## [Tasks]
• 1. Decide whether each statement agrees with the UNet post, answering yes or no and quoting the words that settle it.
(a) The model is being trained for a binary segmentation task.
(b) The encoder weights are set to None.
(c) With automatic_optimization set to False, the validation_step is never called.
• 2. Using the UNet post, answer these questions and mark the answers with the same letters.
(a) Which encoder name is passed to smp.Unet?
(b) Under what name does the validation_step log the loss?
(c) Which line number does the error give for the file ending in "torch/autograd/__init__.py"?

## [Document text]
● ● ●

I am using Pytorch Lightning to train a UNet model for a binary segmentation task.
Model
import lightning.pytorch as pl
import segmentation_models_pytorch as smp
import torch.nn as nn
class UNet(pl.LightningModule):
def __init__(self, num_classes):
super().__init__()
self.model = smp.Unet(encoder_name='efficientnet-b2',
encoder_weights='imagenet',
classes=num_classes,
activation='sigmoid')
self.loss_fn = nn.BCEWithLogitsLoss()
self.automatic_optimization = True
self.save_hyperparameters()
def configure_optimizers(self) -> Any:
return super().configure_optimizers()
def training_step(self, batch, batch_idx):
img, gt = batch
output = self.model(img)
loss = self.loss_fn(output, gt)
self.log('train_loss', loss, on_epoch=True, on_step=True)
return loss
def validation_step(self, batch, batch_idx):
img, gt = batch
output = self.model(img)
loss = self.loss_fn(output, gt)
self.log('val_loss', loss, on_epoch=True, on_step=True)
When I have automatic_optimization
set to True
I get this error:
File "/Users/me/.pyenv/versions/venv/lib/python3.10/site-packages/torch/autograd/__init__.py", line 200, in backward
Variable._execution_engine.run_backward( # Calls into the C++ engine to run the backward pass
RuntimeError: element 0 of tensors does not require grad and does not have a grad_fn
When I have automatic_optimization
set to False
the Lightning invokes the training_step
successfully, but the validation_step
never gets called.

● ● ●

## [Excerpted data]
Relaxed crystal structures

PdTi7Si16O48 (P1), relaxed in r2SCANh:
{"group": "P1", "cell": {"a": 9.693, "b": 8.687, "c": 10.552, "alpha": 89.6, "beta": 109.48, "gamma": 87.91}, "sites": [["Pd", "1a", 0.2443, 0.3659, 0.1555], ["Ti", "1a", 0.9775, 0.098, 0.1198], ["Ti", "1a", 0.0026, 0.1104, 0.6241], ["Ti", "1a", 1.0049, 0.8907, 0.3765], ["Ti", "1a", -0.0061, 0.8854, 0.8752], ["Ti", "1a", 0.5009, 0.6145, 0.1216], ["Ti", "1a", 0.5117, 0.6155, 0.6289], ["Ti", "1a", 0.4973, 0.3911, 0.8749], ["Si", "1a", 0.5397, 0.4423, 0.3828], ["Si", "1a", 0.2087, 0.4176, 0.6265], ["Si", "1a", 0.795, 0.4115, 0.1253], ["Si", "1a", 0.8072, 0.4145, 0.6265], ["Si", "1a", 0.8162, 0.5838, 0.3827], ["Si", "1a", 0.8009, 0.5799, 0.8768], ["Si", "1a", 0.2205, 0.5824, 0.3749], ["Si", "1a", 0.2056, 0.5743, 0.8816], ["Si", "1a", 0.6959, 0.924, 0.1333], ["Si", "1a", 0.7035, 0.9194, 0.6244], ["Si", "1a", 0.2867, 0.9157, 0.1221], ["Si", "1a", 0.3014, 0.931, 0.6198], ["Si", "1a", 0.2801, 0.095, 0.362], ["Si", "1a", 0.2928, 0.087, 0.8724], ["Si", "1a", 0.698, 0.1039, 0.379], ["Si", "1a", 0.6925, 0.0772, 0.8735], ["O", "1a", 0.1036, 0.0657, 0.313], ["O", "1a", 0.1145, 0.0681, 0.8137], ["O", "1a", 0.8787, 0.0767, 0.435], ["O", "1a", 0.8706, 0.0587, 0.9287], ["O", "1a", 0.8757, 0.9232, 0.1894], ["O", "1a", 0.8827, 0.929, 0.6834], ["O", "1a", 0.1078, 0.925, 0.0648], ["O", "1a", 0.121, 0.9357, 0.5649], ["O", "1a", 0.6359, 0.5833, 0.3394], ["O", "1a", 0.6199, 0.5711, 0.815], ["O", "1a", 0.4034, 0.5594, 0.4311], ["O", "1a", 0.3871, 0.5744, 0.9341], ["O", "1a", 0.4331, 0.4561, 0.2175], ["O", "1a", 0.389, 0.4324, 0.6845], ["O", "1a", 0.6163, 0.4385, 0.0647], ["O", "1a", 0.6261, 0.4411, 0.5582], ["O", "1a", 0.088, 0.2354, 0.0947], ["O", "1a", 0.1385, 0.2485, 0.614], ["O", "1a", 0.8344, 0.2303, 0.1411], ["O", "1a", 0.8582, 0.2362, 0.6442], ["O", "1a", 0.8776, 0.754, 0.4008], ["O", "1a", 0.8581, 0.7529, 0.8899], ["O", "1a", 0.1513, 0.7572, 0.3629], ["O", "1a", 0.1355, 0.7485, 0.8696], ["O", "1a", 0.6397, 0.7506, 0.1257], ["O", "1a", 0.6457, 0.7442, 0.6082], ["O", "1a", 0.3571, 0.7438, 0.134], ["O", "1a", 0.3695, 0.7564, 0.6254], ["O", "1a", 0.3196, 0.2714, 0.3412], ["O", "1a", 0.3602, 0.258, 0.8871], ["O", "1a", 0.6338, 0.2797, 0.3703], ["O", "1a", 0.6351, 0.2556, 0.8585], ["O", "1a", 0.1597, 0.4925, 0.4777], ["O", "1a", 0.1594, 0.4595, 0.977], ["O", "1a", 0.8588, 0.4921, 0.269], ["O", "1a", 0.8594, 0.492, 0.77], ["O", "1a", 0.8572, 0.4951, 0.0205], ["O", "1a", 0.8767, 0.4938, 0.5251], ["O", "1a", 0.1538, 0.5277, 0.2202], ["O", "1a", 0.1513, 0.516, 0.7285], ["O", "1a", 0.6409, 1.0061, 0.4811], ["O", "1a", 0.6354, 0.9932, 0.982], ["O", "1a", 0.3443, 0.9875, 0.269], ["O", "1a", 0.3563, 0.9938, 0.7705], ["O", "1a", 0.3461, 0.0153, 0.0224], ["O", "1a", 0.3492, 0.0391, 0.5174], ["O", "1a", 0.6382, 0.0272, 0.2329], ["O", "1a", 0.6351, 0.0002, 0.7286]]}
Relaxed surfaces of TlNaS (Pnma)

Miller indices refer to the conventional cell with roughly a = 7.4 Å, b = 4.7 Å, c = 8.6 Å. A slab's termination, or an adsorbate's site, needn't be the most stable one. Unless it was free, the lattice is the bulk crystal's, which may come from another functional.

A (001) slab (8 Na, 8 S and 8 Tl atoms), relaxed in r2SCAN:
24
Lattice="4.7148 0 0 0 7.4929 0 0 0 30.5283" pbc="T T F"
Tl 1.179 3.501 7.216
S 3.536 1.902 8.304
Na 3.536 6.609 8.282
S 1.179 5.6 9.397
Na 1.179 1.02 9.674
Tl 3.536 3.738 10.414
Tl 3.536 7.393 11.667
S 1.179 1.878 12.41
Na 1.179 4.82 12.378
Na 3.536 2.733 13.823
S 3.536 5.604 13.92
Tl 1.179 0.158 14.732
Tl 1.179 3.905 15.797
S 3.536 1.858 16.608
Na 3.536 6.48 16.705
S 1.179 5.625 18.118
Na 1.179 1.074 18.15
Tl 3.536 3.647 18.861
Tl 3.536 7.485 20.114
Na 1.179 4.767 20.854
S 1.179 1.853 21.131
Na 3.536 2.862 22.246
S 3.536 5.648 22.224
Tl 1.179 7.247 23.312

A (011) slab (12 Na, 12 S and 12 Tl atoms), relaxed in r2SCAN:
36
Lattice="7.4929 0 0 0 9.6607 0 0 0 26.6014" pbc="T T F"
Tl 4.225 0.462 7.523
Tl 7.014 5.292 7.523
Na 1.109 2.478 8.569
Na 2.637 7.308 8.569
S 5.813 2.489 8.772
S 5.426 7.32 8.772
S 2.042 0.116 9.586
S 1.705 4.946 9.586
Na 4.503 4.803 9.732
Na 6.736 9.634 9.732
Tl 3.766 1.943 11.053
Tl 7.473 6.774 11.053
Tl 7.249 3.005 11.48
Tl 3.99 7.836 11.48
S 5.83 0.204 12.433
S 5.41 5.034 12.433
Na 1.181 0.019 12.503
Na 2.565 4.849 12.503
Na 4.928 2.511 14.098
Na 6.312 7.341 14.098
S 2.083 2.325 14.168
S 1.663 7.156 14.168
Tl 0.244 4.355 15.121
Tl 3.503 9.185 15.121
Tl 0.02 0.586 15.549
Tl 3.727 5.416 15.549
Na 2.99 2.556 16.87
Na 0.757 7.387 16.87
S 5.788 2.414 17.016
S 5.451 7.244 17.016
S 2.067 0.04 17.829
S 1.68 4.871 17.829
Na 4.856 0.051 18.032
Na 6.384 4.882 18.032
Tl 0.479 2.068 19.079
Tl 3.267 6.898 19.079

A (100) slab (8 Na, 8 S and 8 Tl atoms), relaxed in r2SCAN:
24
Lattice="4.7148 0 0 0 8.4321 0 0 0 29.5049" pbc="T T F"
Tl 1.179 2.633 7.562
Na 1.179 7.583 8.375
S 3.536 0.855 8.963
S 1.179 4.9 9.226
Na 3.536 3.634 9.933
Tl 3.536 6.968 10.822
Tl 1.179 1.576 11.176
Na 1.179 4.921 12.051
S 3.536 3.455 12.828
S 1.179 7.673 12.926
Na 3.536 0.692 13.707
Tl 3.536 5.743 14.596
Tl 1.179 2.689 14.909
Na 1.179 7.74 15.798
S 3.536 0.759 16.579
S 1.179 4.977 16.677
Na 3.536 3.512 17.454
Tl 3.536 6.856 18.329
Tl 1.179 1.464 18.683
Na 1.179 4.798 19.572
S 3.536 3.532 20.278
S 1.179 7.577 20.541
Na 3.536 0.849 21.13
Tl 3.536 5.799 21.943

A (010) slab (12 Na, 12 S and 12 Tl atoms), relaxed in r2SCAN with the first 12 atoms held:
36
Lattice="7.4929 0 0 0 8.4321 0 0 0 26.6069" pbc="T T F"
Tl 3.596 1.53 12.125
Tl 7.342 2.686 12.125
Na 2.695 4.913 12.125
S 5.571 4.969 12.125
S 1.824 7.679 12.125
Na 6.442 7.735 12.125
Na 1.051 0.697 14.482
S 5.668 0.753 14.482
S 1.922 3.463 14.482
Na 4.798 3.519 14.482
Tl 0.15 5.746 14.482
Tl 3.897 6.902 14.482
Tl 3.487 1.458 7.271
Tl 7.233 2.758 7.271
Na 3.069 5.044 7.282
Na 6.815 7.605 7.282
S 5.79 5.082 7.685
S 2.043 7.566 7.685
S 5.822 0.926 9.365
S 2.075 3.29 9.365
Tl 0.372 5.671 9.711
Tl 4.118 6.977 9.711
Na 1.103 0.678 9.769
Na 4.849 3.538 9.769
Na 2.644 4.894 16.838
Na 6.39 7.754 16.838
Tl 3.375 1.455 16.896
Tl 7.121 2.761 16.896
S 5.418 5.142 17.242
S 1.671 7.506 17.242
S 5.45 0.866 18.922
S 1.703 3.35 18.922
Na 0.678 0.827 19.325
Na 4.424 3.389 19.325
Tl 0.26 5.674 19.336
Tl 4.006 6.974 19.336
Relaxed structures: Pb3STe2

A uniaxial stress strained Pb3STe2 along [001]. Positive strain is tensile. The atoms and the rest of the lattice relaxed, so that the only stress is the imposed one.

Pb3STe2 (I4/mmm), -2.4% uniaxial strain along [001], relaxed in PBEsol (VASP):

● ● ●

## [Answer set]
• 1.
(a) Yes: "to train a UNet model for a binary segmentation task".
(b) No: "encoder_weights='imagenet'".
(c) Yes: "the validation_step never gets called".

• 2.
(a) The encoder name is efficientnet-b2.
(b) The loss is logged as val_loss.
(c) The error gives line 200.